What is required → Among the entries below, which lines include the string "another"? Show each one.

Saved entries →
--
Q: What does r²SCAN with independent particles and HSE06's gap, at 589 nm give for rutile GeO2 in P42/mnm (gap: HSE06, wavelength: 589, thickness: 500)?
A: The n at 589 nm (for ħω < direct Eg) is 1.934 and the optical birefringence at λ = 589 nm (provided ħω is below the direct bandgap) is 0.074.

Task: estimate the r2SCAN meta-GGA result for cubic MgS4Tb2 in Fd-3m, cubic.
Answer: modulus of rigidity (G) 26 GPa and Young's modulus 70 GPa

Calculated properties

| formula | space group | method | remark | formation energy [eV atom⁻¹] | experimental value |
|---|---|---|---|---|---|
| V2ZrBaO8 | P-3m1 | GGA-PBEsol | - | -2.92 | - |
| LiIrBiAsO6 | R3 | MACE-MPA-0 (machine-learned potential) | - | -1.31 | - |
| BaNa4Sb2 | R-3m | PBEsol+D3(BJ) | - | -0.63 | - |
| Ca2RbCsAs2 | P4mm | GGA-PBEsol | - | -0.86 | - |
| GaLi2 | Cmcm | SevenNet-0 (machine-learned potential) | - | -0.30 | formation enthalpy -73.8 kJ/mol, or -0.255 eV per atom (by direct reaction calorimetry) |
| Rh8CoNi | P2/m | HSE | doubtful | -0.07 | - |
| CoBa3O6 | C2/m | HSE | - | -1.74 | - |
| V2NbTaO10 | Amm2 | N12 | doubtful: it includes the strain energy of another functional's geometry | -2.38 | - |
| AlLaSe2 | P21/m | GGA-PBEsol | - | -1.35 | - |
| Al4AuAg3 | P4/mmm | HSE | doubtful: it includes the strain energy of another functional's geometry | -0.05 | - |
| ordered RhSn1.5Ge0.5 | Fmm2 | GGA-PBEsol | - | -0.41 | - |
| RuTeF | P3m1 | r2SCAN+rVV10 | - | -0.65 | - |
--
Exercise response →
| V2NbTaO10 | Amm2 | N12 | doubtful: it includes the strain energy of another functional's geometry | -2.38 | - |
| Al4AuAg3 | P4/mmm | HSE | doubtful: it includes the strain energy of another functional's geometry | -0.05 | - |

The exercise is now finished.